What is Encroachment?
Encroachment is a real estate situation where a property owner violates contractual property rights by unlawfully entering, building, or extending structures onto their neighbor’s land without permission.
Whether the encroachment is intentional or not, the property owner is still liable for violating the contractual property rights of their neighbor.
Structural encroachment occurs when a property owner unlawfully builds or extends structures onto their neighbor’s land without permission.
- Encroachment is a real estate situation where property owners unlawfully enter, extend, or build onto their neighbor’s land. Structural encroachment differs from regular encroachment.
- Steps can be taken to avoid potential encroachment and to resolve disputes if it occurs.
- To avoid legal claims, permits can be granted to temporarily or permanently encroach onto the city’s land.
Forms of Encroachment
Discussed below are the different forms of encroachment:
1. Minor encroachment
It refers to a situation that can be solved by a simple conversation or negotiation. An example of a minor encroachment would be things such as gardens or fences that overlap property lines.
2. Major encroachment
It refers to a situation that needs to be negotiated, authorized, or taken to court. Examples of a major encroachment would be extending a building over property lines or an overhanging tree branch that could potentially cause serious injury.
- Unlawfully entering, trespassing, or walking through a neighbor’s property without first receiving permission
- Building a fence that goes past your own property line and into your neighbor’s
- Possessing a tree or hedge that has branches that cross between property lines
- Extending structures or building onto your neighbor’s land
- Extending structures or buildings onto the public domain (e.g., roads and sidewalks)

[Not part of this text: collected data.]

formula & symmetry & functional & distance to the next valence band of its spin [eV] \\
\hline
NiKAsO₄ & R-3 & r2SCAN+U & 0.00 \\
ULiNaS₃ & P2₁/m & r2SCAN meta-GGA & 0.03 \\
TiAgF₆ & P-1 & r2SCAN meta-GGA & 0.22 \\
Fe₂BaSe₃ & Pm & r2SCAN+rVV10 & 0.10 \\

First-principles data

According to r²SCAN+U+rVV10, the (01-12) facet of Cr3Fe2O12 [R-3] has a surface energy per unit area of 0.4 J m⁻².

{"formula": "KNb3O8", "sg": "Cmcm", "xc": "DFT-r2SCAN", "remark": "with a line 72% as strong at 888 cm⁻¹", "phonon frequency ω of the strongest Raman-active mode with 700 < ω < 1400 cm⁻¹ [cm⁻¹]": 962}
{"formula": "orthorhombic P₄ON₆", "sg": "No. 58", "xc": "DFT-r2SCAN", "remark": "with a line 85% as strong at 1175 cm⁻¹", "phonon frequency ω of the strongest Raman-active mode with 700 < ω < 1400 cm⁻¹ [cm⁻¹]": 783}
Calculated properties

Compound; Symmetry; Case; Functional; Cell volume per atom [A^3/atom]; experiment
CuGaO2; R3m; +3% biaxial strain in the (0001) plane; GGA-PBEsol; 12; unstrained CuGaO2 (R-3m): volume 11.32 Å³/atom (diffraction)
monoclinic B2NP; Cm; -; DFT-LDA; 9; -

Formula  System  Method  Remark  Adsorption energy ΔE_ads (exothermic negative) [eV]  E_form using solid Al and CH₄, NH₃ and H₂ gases as references [eV]
AlH2(Me-amd) adsorbed on Al-terminated θ-CuAl2(001)  Me-amd: N,N'-dimethylacetamidinate  optB88-vdW//rev-vdW-DF2  the same calculation in rev-vdW-DF2 missed its lab check  -2.18  1.65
{"compound": "Zr4AgSnC2", "space_group": "P-6m2", "method": "BEEF-vdW", "ΔEf [eV atom⁻¹]": -0.65}
{"compound": "In2Ga3P3O3", "space_group": "Pmm2, #25", "method": "HSE06", "effective mass of electrons [m_e]": 0.21}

DFT results

formula, symmetry, theory, remark, result
Pt3O8, R-3, r2SCAN, -, lattice constant a 7.044 Å; lattice constant c 8.194 Å; density 10.09 g/cm³; mean distance to the nearest neighbour 1.950 Å; shortest distance from O to its first shell of neighbours 1.931 Å; longest distance from O to its first shell of neighbours 2.036 Å
EuCo4P3, P4/mmm, HSE06, -, formation energy -0.52 eV per atom
BaSrCaFeO6, F-43m, PBEsol, -, formation energy -2.23 eV per atom
NaSr2Fe2N3, Cc, r2SCAN, -, volume 16.3 Å³ per atom
ordered InBr0.8I0.2, C2/m, LDA, doubtful: it includes the strain energy of another functional's geometry, formation energy -0.70 eV per atom
ordered Cd0.75Hg0.25S0.25Se0.75, Pm, PBEsol, without LO-TO splitting, highest zone-center phonon frequency 260 cm⁻¹
Cs3SbBr6, Fm-3m, r2SCAN, -, volume 46.7 Å³ per atom
AgCd2AlTe4, I-42m, r2SCAN, -, shear modulus (Hill average) 15.77 GPa; Young's modulus (Hill average) 42.26 GPa; elastic constant C11 57.55 GPa; elastic constant C12 36.63 GPa; elastic constant C13 37.83 GPa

- Non-government construction that overlaps property lines
- Government construction that overlaps property lines without first notifying the owner
Steps Taken to Avoid Potential Encroachment
Violating contractual property law can result in a heap of legal charges. Before purchasing land, it is beneficial to know how to avoid potential encroachment.
1. Property surveys
When buying a new home, it is beneficial to get someone to survey the property so that potential encroachment issues may be avoided.

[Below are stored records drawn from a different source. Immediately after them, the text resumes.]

Computed values

We ran HSE06 hybrid DFT on the (11-20) face of rhombohedral Cs2Rb2HgBi2 (R-3m) (thickness t = 9.5 Å) and found that its average nearest-neighbor distance is 3.326 Å, its slab thickness between the outermost nuclei is 6.902 Å and its minimum nearest-neighbour distance is 2.752 Å.

We ran HSE06 hybrid DFT on the (001) face of monoclinic FeTeO3F (P21/c) (thickness t = 18.5 Å) (remark: not the ground state) and found that its average nearest-neighbor distance is 1.890 Å, its slab thickness between the outermost nuclei is 16.91 Å and its minimum nearest-neighbour distance is 1.851 Å.

When the (010) surface of Rb2Cd2OSe2 (C2/m) (8.5 Å film) is calculated with HSE06 hybrid DFT, the average nearest-neighbor distance is 2.434 Å, the slab thickness between the outermost nuclei is 6.756 Å and the minimum nearest-neighbour distance is 2.033 Å.

We ran HSE06 hybrid DFT on the (001) face of monoclinic Ba2MgO3 (C2/c) (thickness t = 18.7 Å) and found that its average nearest-neighbor distance is 2.171 Å, its slab thickness between the outermost nuclei is 17.48 Å and its minimum nearest-neighbour distance is 1.932 Å.

We ran r2SCAN meta-GGA on the (11-20) face of rhombohedral AuIn4Sb (R-3m) (thickness t = 9.2 Å) and found that its average nearest-neighbor distance is 2.881 Å, its slab thickness between the outermost nuclei is 7.461 Å and its minimum nearest-neighbour distance is 2.787 Å.

When the (100) surface of Hf6C3N2O (C2/m) (13.7 Å film) is calculated with r2SCAN meta-GGA, the average nearest-neighbor distance is 2.213 Å, the slab thickness between the outermost nuclei is 11.55 Å and the minimum nearest-neighbour distance is 2.124 Å.

When the (110) face of tetragonal Ta8Ru (I4/mmm) (thickness t = 6.9 Å) is calculated with r2SCAN meta-GGA, the average nearest-neighbor distance is 2.761 Å, the slab thickness between the outermost nuclei is 4.527 Å and the minimum nearest-neighbour distance is 2.712 Å.

We ran r2SCAN meta-GGA on the (100) face of tetragonal YRuZn2 (I4/mmm) (thickness t = 4.0 Å) and found that its average nearest-neighbor distance is 2.645 Å, its slab thickness between the outermost nuclei is 3.339 Å and its minimum nearest-neighbour distance is 2.627 Å.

According to r2SCAN, the (11-20) surface of Mg3SSe2 [P3m1] (6.2 Å film) has a calculated E_g^dir of 3.327 eV.

In the lab, AlN (F-43m) shows a smallest direct gap of 5.93 eV (film, spectroscopic ellipsometry). According to HSE06, a (0 0 1)-oriented surface of rock salt aluminum nitride (6.1 Å thick film) has a calculated E_g^dir of 4.243 eV.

Within PBEsol, the (10-11) surface of Cu2Ga (R3m) is found to have a surface energy σ of 1.52 J m-2.
The (10-2) surface of La8Sc8SbAsSe12S8Br2 (P1) was studied in r2SCAN, where its surface energy σ equals 0.65 J m-2.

Calculated properties

Q: What does r2SCAN give for Cu3Ag4 (I4/mmm)?
A: The lightness in the CIE L*a*b* color space is 90, the a* value is 4, the b* coordinate in CIELAB colour space is 15 and the colour coordinate C* (CIELAB) is 15.

Q: What does r2SCAN give for CaZn17Al (No. 160)?
A: The lightness in the CIE L*a*b* color space is 91, the a* value is -1, the b* coordinate in CIELAB colour space is 0.00 and the colour coordinate C* (CIELAB) is 1.

Task: estimate the r2SCAN result for LaYRh2 (No. 123).
Answer: lightness in the CIE L*a*b* color space 73, a* value 3, b* coordinate in CIELAB colour space 0.00 and colour coordinate C* (CIELAB) 3

Q: What does r2SCAN give for Sc2Ni5AlB2 (No. 127)?
A: The lightness in the CIE L*a*b* color space is 71, the a* value is 4, the b* coordinate in CIELAB colour space is 3 and the colour coordinate C* (CIELAB) is 6.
- amorphous HfO2 between W(110) electrodes, model's only W atom bonded to nine W and one O in the electrode in a stack: PBEsol on r2SCAN geometries (remark: atoms' shifts narrowly missed their lab check; one small model of the interface; the stack has a lower, rebuilt form) initial-state W 4f CLS vs. the electrode-interior average -0.05 eV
First-principles data

- MoSSe in Cm: rVV10 atomic volume 20 Å^3/atom
- ZnY2GeO6 in R-3: BLYP (remark: doubtful) directionally averaged hole effective mass (harmonic mean) 3.158 m_e
- Cd3ZnTe3S in Pmm2, -1% uniaxial strain along [001]: Stillinger-Weber (force field) strain energy E_s 0.426 meV atom⁻¹, uniaxial tensile stress (negative in compression) -0.458 GPa
- Sr2SeI2 in P-3m1, in the unit cell of Sr2TeI2: rVV10 min. optical phonon freq. at Γ (imag. as negative) 41.11 cm⁻¹
- PbZn3SeTe3 in Pmm2: PET-MAD-S 1.6 (machine-learned potential) E_f -0.5 eV atom⁻¹
- Be2ZnCdSe4 in Pc: r²SCAN atomic volume 21 Å^3/atom
- NaAuICl in R3m: r²SCAN electron band mass 0.47 m_e
- CaAg2Ga4 in I4/mmm: LDA (remark: doubtful: it includes the strain energy of another functional's geometry) E_f -0.2 eV atom⁻¹
- ordered In0.25Ga0.25Al0.5Sb in I-4: PET-OMat-S (machine-learned potential) (remark: without LO-TO splitting) top zone-centre optical mode 304 cm⁻¹
- Li2PdH4 in I4/mmm: WC theoretical smallest valence-to-conduction band gap at the same k-point 1.938 eV
- Ag4CuNCl2 in Immm: PET-OMat-S (machine-learned potential) min. optical phonon freq. at Γ (imag. as negative) -48.77 cm⁻¹
- VRuGe in P-6m2, in the unit cell of NbRuGe: HSE12s min. optical phonon freq. at Γ (imag. as negative) 22.98 cm⁻¹
- ordered PtSe0.5S0.5 in Fmmm: PET-OMAD-S (machine-learned potential) atomic volume 20 Å^3/atom
- ScNi4In in Cmmm: MACE-MPA-0 (machine-learned potential) E_f -0.2 eV atom⁻¹
- ordered Mg0.5Zn0.5Lu in P4/mmm, in the unit cell of MgLa2Zn: HSE min. optical phonon freq. at Γ (imag. as negative) 57.37 cm⁻¹
- hexagonal WC in P-6m2, -1.5% biaxial strain in the (11-20) plane: GGA-PBEsol min. optical phonon freq. at Γ (imag. as negative) 628.4 cm⁻¹
- MnFe2Co in I4/mmm: GGA-PBEsol (remark: doubtful) bulk elastic modulus 185 GPa
- MgNbPt2 in P4/mmm: LDA min. optical phonon freq. at Γ (imag. as negative) 93.90 cm⁻¹
- SrPbSe2 in P4/mmm: r²SCAN (remark: doubtful) relative permittivity ε_r (electronic contribution, averaged over directions) 10.01, directionally averaged long-wavelength refractive index 3.164
- Mn2CoZn in P4mm: HSEsol N(E) within ~0.2 eV of E_F 0.315 states/eV per atom, spin polarisation in the vicinity of the Fermi level -15.41 %, maximum site-projected spin moment 4.341 Bohr magnetons
- ordered Mg0.75Zn0.25O in Pmmm, 16 GPa: PET-MAD-S 1.6 (machine-learned potential) atomic volume 9 Å^3/atom
- InAl3Se4 in P63mc: rVV10 directionally averaged hole effective mass (harmonic mean) 0.308 m_e, G_H 16.39 GPa, VRH-averaged elastic modulus E 41.67 GPa, elastic tensor component C11 80.57 GPa, elastic tensor component C12 24.41 GPa
- Cs2LiRhF6 in P-3m1: optB88-vdW E_f -2.8 eV atom⁻¹
- MnGe in P6/mmm, in the unit cell of MnSn: HSE net spin moment 2.1 μ_B/atom; vs measured: unstrained MnGe (cubic B20 (FeSi type), P213): saturation moment per atom = 1 μB (ceramic, high-field magnetisation)
- Zn2PtAg in P4/mmm: SCAN+rVV10 E_f -0.3 eV atom⁻¹
- CsKHgSe2 in I-4m2: GGA-PBEsol min. optical phonon freq. at Γ (imag. as negative) 12.84 cm⁻¹
- La3YTe4F4 in P2/m: HSE mean interatomic distance between lanthanum and its 6 nearest neighbouring atoms 2.952 Å, mean interatomic distance between yttrium and its 6 nearest neighbouring atoms 2.455 Å
- Cs2KMoBrF5 in I4mm, -1.5% biaxial strain in the (001) plane: r²SCAN atomic volume 23 Å^3/atom
- ordered Ga0.5Al0.5N in R3m, +2% (0001) biaxial strain: B3LYP theoretical smallest valence-to-conduction band gap at the same k-point 4.254 eV
- BaAuNiGa in R3m: GGA-PBEsol elastic tensor component C13 26.13 GPa, elastic tensor component C33 77.41 GPa, elastic tensor component C44 8.03 GPa, orientationally averaged unscreened plasma frequency 4.124 eV, basal-plane Drude plasma energy ħω_p 4.720 eV, ħω_p,c 2.540 eV
- CoCuGa2 in I-4m2: PET-OMat-S (machine-learned potential) E_f -0.1 eV atom⁻¹
- GaAlB3N5 in R3m: r²SCAN directionally averaged hole effective mass (harmonic mean) 0.942 m_e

2. Awareness of property rights
In some circumstances, encroachment is entirely accidental. Property owners are usually unaware of the contractual property rights and may build structures onto their neighbor’s land without knowing or receiving permission.

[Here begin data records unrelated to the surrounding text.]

DFT results

HSE run on YAcNa2S4 in #10, 3 GPa finished: lattice constant a = 6.864 Å, lattice constant b = 4.099 Å, lattice constant c = 7.132 Å, density = 4.323 g/cm³, mean distance to the nearest neighbour = 2.806 Å, shortest distance from Y to its first shell of neighbours = 2.735 Å
PBEsol+SOC run on YLaAg2Se4 in #10, same cell size and shape as Na2LaYSe4 finished: theoretical smallest direct gap = 1.705 eV
GGA-PBEsol run on Cu2CdPbS2Se2 in Fmm2 finished: bulk modulus = 63 GPa
GGA-PBEsol run on Sc2PBi in P63/mmc, +0.5% biaxial strain in the (11-20) plane finished: density of states within about 0.2 eV of the Fermi level = 0.662 states/eV per atom, energy relative to the unstrained cell = 0.113 meV/atom, mean in-plane stress, positive in tension = 0.216 GPa
mTASK run on InKRb2I3Br in #6 finished: theoretical band gap = 5.0 eV
GGA-PBEsol run on CsRbLi2Te2 in P4mm finished: formation energy = -1.1 eV/atom
GGA-PBEsol run on AgLiS in #216 (remark: doubtful: the gap is so narrow that the bands may be inverted) finished: electron effective mass = 0.05 m_e
SevenNet-0 (machine-learned potential) run on BaO in #216 finished: volume = 28 Å³/atom
SevenNet-l3i5 (machine-learned potential) run on PbBaC4N4S4 in #5 (remark: without LO-TO splitting) finished: highest zone-center phonon = 2048 cm-1
r²SCAN run on AuPtCa2P2 in #187 finished: density of states within about 0.2 eV of the Fermi level = 0.236 states/eV per atom
r²SCAN run on BiSrCsBr6 in #149 finished: lowest optical phonon at the zone centre (negative if imaginary) = 13.83 cm⁻¹, mean electronic relative permittivity = 2.890, long-wavelength refractive index (mean over directions) = 1.700, birefringence (extraordinary less ordinary index) = -0.093
r²SCAN run on AlLiCs2Cl6 in #225, under biaxial strain of +1.5% in the (111) plane (remark: without LO-TO splitting) finished: highest zone-center phonon = 325 cm-1
r²SCAN run on SbAlO3 in R3m finished: density = 5.723 g/cm³, mean distance to the nearest neighbour = 1.890 Å, lattice constant a = 5.397 Å, lattice constant c = 6.789 Å, mean distance from the Sb site to its 6 nearest neighbours = 2.440 Å
r²SCAN run on NbS in #187, under biaxial strain of +1% in the (10-10) plane finished: lowest optical phonon at the zone centre (negative if imaginary) = 340.4 cm⁻¹
r²SCAN run on AgSbS3 in #63 finished: density = 4.855 g/cm³, mean distance to the nearest neighbour = 2.386 Å, lattice constant a = 3.880 Å, lattice constant b = 13.70 Å, lattice constant c = 8.382 Å, mean distance from S to its nearest neighbour = 2.244 Å
PET-OMAD-S (machine-learned potential) run on W3V in P4/mmm finished: volume = 15 Å³/atom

3. Awareness of property lines
Building or extending structures is completely fine, as long as it’s on your own property. Property owners should be aware of the exact location of their neighbor’s property lines so that they do not unlawfully extend onto their land.
What To Do If You Encroach
As mentioned, encroachment is generally an accidental situation. If contractual rights are breached and encroachment occurs, steps can be taken to resolve the issue.
1. Talk to your neighbor
Encroachment can be as small as overlapping gardens. Entering into a calm discussion with your neighbor can be the best step to resolving/correcting the issue.
2. Negotiate compensation
If the structure extension is a necessity, it may be beneficial to negotiate financial compensation and land terms with the other party. Compensation will be necessary to receive permission to extend onto your neighbor’s land.
3. Sell/buy the land
For the party suffering encroachment, it may be a feasible option to sell the entire land to the other party. Vice versa for the party committing the encroachment.
4. Go to court
If the party committing the encroachment is not cooperating, the best option would be to take them to court and receive financial compensation for their unlawful actions.
In some circumstances, it is necessary to encroach onto the city’s land. In such situations, a permit is needed. Shown below are the permits that can be granted to parties that wish to encroach onto the city’s land in an authorized manner.
1. Temporary Encroachment (Residents/Businesses)
Once the above permit is granted, residents and businesses may temporarily encroach onto city land. Disposal bins, storage containers, and moving containers can be left on the city’s land.
2. Temporary Encroachment (Developers/Contractors)
Once the above permit is granted, developers and contractors may temporarily encroach onto city land. Site offices, construction trailers, and construction fences can be left on the city’s land.
3. Permanent Encroachment (Property Owners/Businesses)
Once the above permit is granted, property owners and businesses may permanently encroach onto city land. Fences, awnings, irrigation systems, and structures may be permanently left on city land.
Encroachment vs. Easement vs. Encumbrance
As mentioned above, encroachment is a real estate situation where a property owner violates contractual property rights by unlawfully entering, building, or extending structures on their neighbor’s land without first receiving permission.
Similar to encroachment, an easement is a real estate situation where a property owner is given permission by their neighbor to enter, extend, or build structures on their piece of land. To receive permission, compensation is almost always involved. An easement can be as simple as receiving permission to walk through your neighbor’s yard.
Encumbrance is any claim, liability, or charge that is attached to or binding a property that directly affects the property’s value or obstructs the usage of the property.